Thursday, in his resounding defense of the First Amendment in the Citizens United decision, Justice Anthony Kennedy wrote for the majority:
…[w]hen Government seeks to use its full power, including the criminal law, to command where a person may get his or her information or what distrusted source he or she may not hear, it uses censorship to control thought. This is unlawful. The First Amendment confirms the freedom to think for ourselves.
“Censorship” is a dirty word in America, and that is why the restrictions at issue in our case were cloaked in the guise of “campaign finance reform.” But the fact remains that any restrictions on political speech, especially those that criminalize such speech, send us down a very slippery and very dangerous slope.

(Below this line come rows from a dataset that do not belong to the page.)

Within r²SCAN, CaLaMnSbO6 (Pc) is found to have a volume of 12.8 Å³ per atom.
Within HSE06, calcite LuBO3 (R-3c) is found to have a formation energy of -3.20 eV per atom.
Within r²SCAN, GdBN$_{2}$ (R$\bar{3}$c, rhombohedral) is found to have a volume of 11.5 Å³ per atom.
the Y$_{2}$BC$_{2}$(103) surface (I4/mmm, tetragonal) was studied in r²SCAN, where its surface energy equals 1.69 J/m².
Within r²SCAN, KNaTiO$_{3}$ (C2/c, monoclinic) is found to have a formation energy of -2.68 eV per atom.
Within r2SCAN+U, Ni$_{7}$(PO$_{4}$)$_{6}$ (P$\bar{1}$, triclinic) is found to have a shear modulus of 50 GPa and a Young's modulus of 130 GPa.
Within G0W0@r2SCAN, K$_{3}$Ag$_{9}$Sb$_{4}$S$_{12}$ (I$\bar{4}$, tetragonal) is found to have a calculated excess of the least direct gap over the band gap by G0W0, before the exciton of 0.09 eV.
AgInGeSe$_{4}$ (I$\bar{4}$, tetragonal) was studied in r²SCAN, where its formation energy equals -0.45 eV per atom.
ErMn$_{2}$B$_{6}$ (Immm, orthorhombic) was studied in r²SCAN, where its shear modulus equals 179 GPa and its Young's modulus equals 418 GPa.
Sc$_{3}$Ru$_{2}$Ge$_{3}$ (Cmcm, orthorhombic) was studied in r²SCAN, where its formation energy equals -0.81 eV per atom.
Within r2SCAN+U, with HSE06's ε∞, AlTi$_{2}$O$_{5}$ (Cmc2$_{1}$, orthorhombic) is found to have a static dielectric constant of 16.0.
SrMg$_{9}$Al$_{3}$ (C2/m, monoclinic) was studied in PBEsol, where its density equals 2.21 g/cm³, its energy above competing phases equals 13 meV/atom and its states at Fermi level equals 0.41 per eV per atom.
Mo$_{2}$BeB (Amm2, orthorhombic) was studied in r²SCAN, where its resistivity at 300 K of a square wire 8 nm wide in r2SCAN, with any correction for spin-orbit coupling equals 21.2 μΩ cm, its Drude lifetime of the electrons at 300 K in r2SCAN, with any correction for spin-orbit coupling equals 10.5 fs, its phonon-limited resistivity at 77 K by Ziman's formula equals 1.31 μΩ cm, its plasma energy in r2SCAN, with any correction for spin-orbit coupling equals 5.52 eV, its rise of the phonon-limited resistivity with temperature at 300 K in r2SCAN, with any correction for spin-orbit coupling equals 0.423 % per K and its ratio of the highest to the lowest resistivity by direction in r2SCAN, with any correction for spin-orbit coupling equals 1.71.
V4MoMn (P4/mmm) was studied in r2SCAN+DMFT at 600 K with a fixed double counting (remark: with mostly assumed scattering), where its paramagnet's electronic thermal conductivity at 600 K by DMFT equals 72.6 W/(m K).
Within r2SCAN+rVV10, the Li$_{2}$(OH)I(111) surface (Pnma, orthorhombic) is found to have a surface energy of 0.32 J/m².
SrLu2S4 (Pnma) was studied in HSE06+D3, where its net magnetic moment equals 0.00 μB per atom.
Within r²SCAN, La$_{2}$SnO$_{5}$ (Pnma, orthorhombic) is found to have a net magnetic moment of 0.00 μB per atom.
Within r2SCAN's bands fitted to HSE06's (with spin-orbit coupling), Y$_{2}$CSe (R$\bar{3}$m, rhombohedral) (temperature: 600, bands: hse06, doping: 19) is found to have a band gap of the bands used, in HSE06 with spin-orbit coupling, negative for an overlap of 0.29 eV.
ScHfNb$_{2}$C$_{4}$ (R3m, rhombohedral) was studied in r²SCAN, where its density equals 8.01 g/cm³, its energy above competing phases equals 43 meV/atom and its states at Fermi level equals 0.27 per eV per atom.
the AgAlTeS(110) surface (Cc, monoclinic) was studied in r2SCAN+rVV10, where its surface energy equals 0.48 J/m².
Sr2MnSi2O7 (P-421m) was studied in r2SCAN+U, where its volume equals 14.2 Å³ per atom. As measured, Sr2MnSi2O7 (P-421m) has a volume of 14.21 Å³/atom (293 K, diffraction).
sphalerite ZnTe was studied in G0W0@r2SCAN (with r2SCAN's spin-orbit coupling added), where its calculated excess of the least direct gap over the band gap by G0W0 with spin-orbit coupling equals 0.00 eV.
Within Boltzmann equation in r2SCAN, with Te's mass set to 32.1, Cd$_{5}$TeS$_{4}$ (I$\bar{4}$, tetragonal) (temperature: 300, mass of: Te, mass: 32.1) is found to have a mean lattice thermal conductivity at 300 K by the Boltzmann equation in r2SCAN, with one element's mass changed of 8.53 W/(m K), a lattice thermal conductivity in its best direction at 300 K by the Boltzmann equation in r2SCAN, with one element's mass changed of 8.93 W/(m K), a lattice thermal conductivity in its worst direction at 300 K by the Boltzmann equation in r2SCAN, with one element's mass changed of 7.74 W/(m K), a ratio of the best direction's lattice thermal conductivity to the worst's at 300 K by the Boltzmann equation in r2SCAN, with one element's mass changed of 1.15, a mean lattice thermal conductivity with one isotope of each element at 300 K by the Boltzmann equation in r2SCAN, with one element's mass changed of 8.74 W/(m K) and a mean width of the phonons, as a share of their frequency, at 300 K by the Boltzmann equation in r2SCAN, with one element's mass changed of 0.95 %.
Within r²SCAN, the Hf$_{2}$ZrGaC(150) surface (Cmcm, orthorhombic) is found to have a work function of 3.59 eV.
Within Boltzmann equation in PET-OMat, on a structure that the potential relaxed and DFT didn't, Ni$_{4}$(PO$_{4}$)$_{3}$ (I$\bar{4}$2d, tetragonal) (temperature: 300, grain: 20) is found to have a mean width of the phonons, as a share of their frequency, at 300 K by the Boltzmann equation in a learned potential of 1.85 %, a share of the lattice thermal conductivity that is tunnelling between modes at 300 K by the Boltzmann equation in a learned potential of 12.66 %, a share of the heat-carrying phonons' scattering that is by four-phonon collisions at 300 K by the Boltzmann equation in a learned potential of 3.3 % and a free path beyond which half of the heat is carried at 300 K by the Boltzmann equation in a learned potential of 24.7 nm.
Within r²SCAN, Ti$_{4}$Re$_{3}$Ni (P4/mmm, tetragonal) is found to have a volume of 14.6 Å³ per atom.
GeSbS (P$\bar{1}$, triclinic) was studied in r2SCAN+rVV10, where its bulk modulus equals 21 GPa.
Within r²SCAN, CdIn$_{2}$S$_{4}$ (Fd$\bar{3}$m, cubic) is found to have a formation energy of -0.82 eV per atom.
Sc$_{2}$SbTe (P6$_{3}$/mmc, hexagonal) was studied in isotropic Eliashberg theory in r2SCAN, where its superconducting temperature by isotropic Eliashberg theory in r2SCAN equals 0.0 K.
the Al$_{2}$Se$_{3}$(100) surface (Cc, monoclinic) was studied in r²SCAN (remark: perhaps lowered by a distortion), where its surface energy equals 0.51 J/m².
Within time-dependent r2SCAN, Mn₂YSi₂ (I4/mmm) is found to have a main peak of electron energy loss by TDDFT of 18.4 eV.
K$_{3}$MnO$_{3}$ (P2$_{1}$/c, monoclinic) was studied in HSE06, on the structure from r2SCAN, of the electrons alone, at long wavelengths, where its birefringence equals 0.171 and its refractive index equals 1.698.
Computed values

## 3C-carborundum, substitutional Mn on the C site, +2 charge state with 3 unpaired spins, manganese displaced to an interstitial-like position next to its vacated site, excluding scattering by free carriers
HSE06 (partly with r2SCAN force constants) + T-matrix and Boltzmann transport results
remark: the same calculation in r2SCAN missed its lab check on dopants that give free carriers; the defect's scattering is probably a little low; leaves out scattering by the defect's spin or reorientation; may not be converged in the phonon mesh; from a small supercell, whose images affect the defect strongly
defect concentration for a 10% reduction in lattice thermal conductivity at 300 K: 1.8e+18 per cm³
defect concentration for a 50% reduction in lattice thermal conductivity at 300 K: 3.2e+19 per cm³

## ZnInGaO4 (indium gallium zinc oxide) (R3m, no. 160), Sb_In center, ordered structure, charge state +2, phonon-carrier scattering neglected, directionally averaged
r2SCAN + T-matrix and Boltzmann transport results
remark: this method missed its lab check on dopants that give free carriers; the defect's scattering is probably a little low; the real, disordered material conducts heat much less well
defect concentration for a 10% reduction in lattice thermal conductivity at 300 K: 1.1e+20 per cm³

## GaAs (gallium(III) arsenide), Zr_Ga center, defect charge +1, carrier-phonon scattering not included
HSE06 (partly with r2SCAN force constants) + T-matrix and Boltzmann transport results
remark: the same calculation in r2SCAN missed its lab check on dopants that give free carriers; the defect's scattering is probably a little low; from a small supercell, whose images affect the defect strongly
defect concentration for a 10% reduction in lattice thermal conductivity at 300 K: 7.8e+18 per cm³
defect concentration for a 50% reduction in lattice thermal conductivity at 300 K: 1.3e+20 per cm³

## Si (silicon), Mg_i center, defect charge +2, carrier-phonon scattering not included
PBEsol (partly with r2SCAN force constants) + T-matrix and Boltzmann transport results
remark: the same calculation in r2SCAN missed its lab check on dopants that give free carriers
defect concentration for a 10% reduction in lattice thermal conductivity at 300 K: 2.4e+19 per cm³
defect concentration for a 50% reduction in lattice thermal conductivity at 300 K: 4.3e+20 per cm³

## zinc blende GeSi (F-43m, no. 216), H_i center, ordered model, q = +1, without phonon-carrier scattering
HSE06 (partly with r2SCAN force constants) + T-matrix and Boltzmann transport results
remark: the same calculation in r2SCAN missed its lab check on dopants that give free carriers; the real, disordered material conducts heat much less well; rough, as an atom is too loosely held to be harmonic
defect concentration for a 10% reduction in lattice thermal conductivity at 300 K: 1.1e+19 per cm³
defect concentration for a 50% reduction in lattice thermal conductivity at 300 K: 2.7e+20 per cm³

## corundum (aluminum oxide), Ba_Al center, -1 charge state, Ba relaxed off-center, excluding scattering by free carriers, orientationally averaged
PBEsol (partly with r2SCAN force constants) + T-matrix and Boltzmann transport results
remark: the same calculation in r2SCAN missed its lab check on dopants that give free carriers; the defect's scattering is probably a little low
defect concentration for a 10% reduction in lattice thermal conductivity at 300 K: 1.5e+19 per cm³
defect concentration for a 50% reduction in lattice thermal conductivity at 300 K: 2.5e+20 per cm³

## β-gallium(III) oxide, O vacancy, threefold-coordinated O site with two tetrahedral Ga neighbors, +2 charge state, free-carrier scattering neglected, directionally averaged
PBEsol (partly with r2SCAN force constants) + T-matrix and Boltzmann transport results
remark: the same calculation in r2SCAN missed its lab check on dopants that give free carriers; the defect's scattering is probably a little low; a lower structure may have been missed; this charge state may not be the stable one
defect concentration for a 10% reduction in lattice thermal conductivity at 300 K: 2.5e+19 per cm³
defect concentration for a 50% reduction in lattice thermal conductivity at 300 K: 4.5e+20 per cm³

## GaSb (gallium antimonide), P_Sb center, neutral charge state
HSE06 (partly with r2SCAN force constants) + T-matrix and Boltzmann transport results
remark: the same calculation in r2SCAN missed its lab check
defect concentration for a 10% reduction in lattice thermal conductivity at 300 K: 2.5e+19 per cm³
defect concentration for a 50% reduction in lattice thermal conductivity at 300 K: 3.2e+20 per cm³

Last March, our government argued in court that it has the Constitutional authority to ban books that mention a candidate for federal office. The government later retracted that statement, but is there any doubt that such a statement never would have been made if there had not been 100 years of progressively more intrusive restrictions on political speech preceding it? Had the Court not acted, what was to prevent the government from asserting that authority over the internet, which does not have the benefit of two centuries of tradition and jurisprudence protecting it?

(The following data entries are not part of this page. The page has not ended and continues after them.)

First-principles data

## KLaTi<sub>2</sub>O<sub>6</sub>(100) surface [I-42m, tetragonal], slab thickness = 8.2 Å
LDA results
surface energy: 1.3 J/m²

## layered LiMoO2 [R-3m], (11-20) surface, 6.9 Å film
PBEsol results
average nearest-neighbor distance ⟨d<sub>NN</sub>⟩: 2.010 Å
extent of the slab's atomic coordinates along the surface normal: 5.637 Å
smallest interatomic separation: 1.960 Å

## Co<sub>9</sub>Cu(010) surface [Amm2, orthorhombic], slab thickness = 12.5 Å
PBE results
WF: 4.5 eV

## ordered Sn<sub>0.75</sub>Si<sub>0.25</sub>O<sub>2</sub> [Cmmm, orthorhombic], nitrogen incorporated on the oxygen sublattice (N<sub>O</sub>) (next to 1 Si and 2 Sn), 1 out of 16
PBEsol results
substitution energy: 4.3 eV

## orthorhombic magnesium silicon nitride(100) surface, slab thickness = 13.2 Å
PBE+D3 results
remark: doubtful: it includes the strain energy of another functional's geometry
surface energy: 2.3 J/m²

## CaCd<sub>2</sub>Sb<sub>2</sub>(10-11) surface [P-3m1, trigonal], slab thickness = 7.1 Å
HSE06@PBE results
computed band gap E<sub>g</sub>: 1.4 eV

## YPtGa<sub>3</sub>(100) surface [I-4m2, tetragonal], slab thickness = 6.1 Å
PBEsol results
surface energy: 1.3 J/m²

## monoclinic Bi<sub>2</sub>Pd(001) surface, slab thickness = 11.2 Å
PBE results
surface energy: 0.4 J/m²

## GaAl<sub>5</sub>As<sub>6</sub> [Pmm2, orthorhombic], carbon incorporated on the arsenic sublattice (C<sub>As</sub>) (site 1 of 4), 1 out of 12
PET-OMAD-S (machine-learned potential) results
substitution energy: 2.0 eV

## AuIn<sub>2</sub>Sn<sub>2</sub> [Fmm2, orthorhombic]
r²SCAN results
near-Fermi-level density of states (DOS, window half-width ≈ 0.2 eV): 0.439 states/eV per atom

## ordered In<sub>0.5</sub>Ga<sub>0.25</sub>Al<sub>0.25</sub>N(11-20) surface [P3m1, trigonal], slab thickness = 5.1 Å
PBE results
ionization potential: 5.2 eV

## LiCoAs [P4/nmm, tetragonal]
PBE results
near-Fermi-level density of states (DOS, window half-width ≈ 0.2 eV): 0.712 states/eV per atom

## ordered Si<sub>1.5</sub>Ge<sub>0.5</sub>C [P2<sub>1</sub>, monoclinic], boron incorporated on the carbon sublattice (B<sub>C</sub>) (site 1 of 2), 1 out of 8
PBE results
remark: doubtful: it includes the strain energy of another functional's geometry
substitution energy: 0.2 eV

## 4H-zinc sulfide, indium incorporated on the zinc sublattice (In<sub>Zn</sub>) (site 1 of 2), x_In = 6.25%
HSE06 results
computed maximum gap around the Fermi energy: 2.460 eV
computed gap between the highest occupied and lowest unoccupied levels: 0.000 eV
measured: undoped ZnS (4H, P63mc): band gap = 3.85 eV

## tin diselenide (SnSe<sub>2</sub>) [I-42d, tetragonal], (110) slab, slab thickness = 10.2 Å
PBE+D3 results
computed band gap E<sub>g</sub>: 1.1 eV
measured: bulk SnSe2 (phase not stated): band gap = 1.0 eV (indirect, bulk)

## NiO8ICl [R3], sheet, 2 layers
rVV10 results
maximum site-projected spin moment: 1.525 μ_B

## ordered Zr<sub>0.5</sub>Ti<sub>0.5</sub>N [P4/mmm, tetragonal], neutral antisite zirconium on the titanium sublattice (Zr<sub>Ti</sub>), pure-element reservoirs, 32-atom supercell
SevenNet-l3i5 (machine-learned potential) results
defect formation enthalpy ΔH<sub>f</sub>: 0.0 eV

## ordered Hf<sub>0.125</sub>Ti<sub>0.875</sub>Si [Pm, monoclinic], aluminum incorporated on the silicon sublattice (Al<sub>Si</sub>) (site 8 of 8), x_Al = 12.5%
PBE results
near-Fermi-level density of states (DOS, window half-width ≈ 0.4 eV): 0.436 states/eV per atom

## ordered PtGe<sub>0.5</sub>Si<sub>0.5</sub> [Pmma, orthorhombic], neutral platinum vacancy defect (Vac<sub>Pt</sub>) (next to 2 Ge and 4 Si), 32-site supercell
PBEsol results
near-Fermi-level density of states (DOS, window half-width ≈ 0.4 eV): 0.231 states/eV per atom

## NaLaZr<sub>2</sub>O<sub>6</sub> [Imm2, orthorhombic]
r²SCAN results
unit-cell edge length a: 5.808 Å
b-axis length: 8.095 Å
lattice constant c: 5.752 Å

## K2CdZnBi2 [P-6m2], (11-20) surface, 7.2 Å film
PBE results
computed band gap E<sub>g</sub>: 0.2 eV

## BaFe<sub>2</sub>OS<sub>2</sub> [Pmmn, orthorhombic]
PBEsol results
unit-cell edge length a: 3.863 Å
b-axis length: 9.447 Å
lattice constant c: 6.469 Å
ρ: 4.630 g/cm3
average nearest-neighbor distance ⟨d<sub>NN</sub>⟩: 2.149 Å
smallest interatomic separation: 1.886 Å
measured: a = 3.998, b = 9.546, c = 6.453 Å (1.8 K, neutron powder diffraction, on the paper's own axes)

## BaSrZrPbO<sub>6</sub> [F-43m, cubic]
PBEsol results
effective mass of electrons: 0.37 mₑ

## δ-MoN [P63mc]
PBE results
unit-cell edge length a: 5.745 Å
lattice constant c: 5.672 Å
measured: a = 5.725, c = 5.608 Å (hexagonal, N superlattice)

## PbGeSSe(010) surface [Pmn2<sub>1</sub>, orthorhombic], slab thickness = 11.5 Å
PBEsol results
ionization potential: 3.6 eV

## MnCoAl2 [P4/mmm]
PET-OMat-S (machine-learned potential) results
V/N: 12 Å³ per atom

## TiSn<sub>2</sub>SSe<sub>5</sub> [Cm, monoclinic], sheet, 2-layer-thick film
PBE+D3(BJ) results
cleavage energy: 0.4 J/m²

## ordered Na<sub>0.8</sub>Li<sub>0.2</sub>F [R-3m, rhombohedral], neutral sodium vacancy defect (Vac<sub>Na</sub>) (site 1 of 2), 30-site supercell
PBEsol results
net magnetic moment of the simulation cell (spin only): 1 μ_B
maximum site-projected spin moment: 0.140 μ_B

## ordered In<sub>0.5</sub>Ga<sub>0.5</sub>P<sub>0.5</sub>As<sub>0.5</sub> [I2<sub>1</sub>2<sub>1</sub>2<sub>1</sub>, orthorhombic], neutral antisite phosphorus on the gallium sublattice (P<sub>Ga</sub>), 32-site supercell
MS2 results
computed gap between the highest occupied and lowest unoccupied levels: 0.000 eV

## Hf<sub>2</sub>SnS<sub>6</sub>, sheet
RPBE results
ionization potential: 6.5 eV

## CaNi2Si2 [I4/mmm], (100) surface, 8.0 Å film
LDA results
near-Fermi-level density of states (DOS, window half-width ≈ 0.2 eV): 0.531 states/eV per atom

## ordered PbSe<sub>0.2</sub>Te<sub>0.8</sub> [I4/mmm, tetragonal], antimony incorporated on the lead sublattice (Sb<sub>Pb</sub>) (next to 1 Se and 5 Te), x_Sb = 10%
PBEsol results
computed gap between the highest occupied and lowest unoccupied levels: 0.000 eV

There is also the practical issue of the relatively unremarked and inconvenient fact that 28 states permit corporate political speech during elections. Virginia, which recently held a gubernatorial election, is one such example. If , as many argue, corporate political speech is corrupting by definition, where was the impropriety in that election? In fact, I would challenge opponents of our case to compare the corruption levels in states prohibiting corporate and union expenditures with states that allow it. I think that such a comparison would demonstrate that corporate speech is not inherently corrupting.
Finally, as the Court acknowledged, the position that corporations cannot engage in political speech has a fatal logical flaw. Almost every major media outlet in the country is owned by a corporation and most of them advocate for or against candidates via endorsements, opinion columns, or politically-oriented programming. Why should General Electric, which owns MSNBC, be permitted to use its nearly unlimited resources to influence elections, while I, who made Hillary The Movie using corporate funds for roughly .03% of the budget, could be put in prison for airing the documentary?
This issue has little to do with corporate speech. The real issue is whether or not we are willing to take a giant leap down the slippery slope towards government regulation of the content of books, movies, or even the internet. As Justice Kennedy wrote yesterday, “For me, the choice between putting up with corporate ads or jailing citizens for political speech is a simple one. Thankfully for all Americans, the Supreme Court agrees.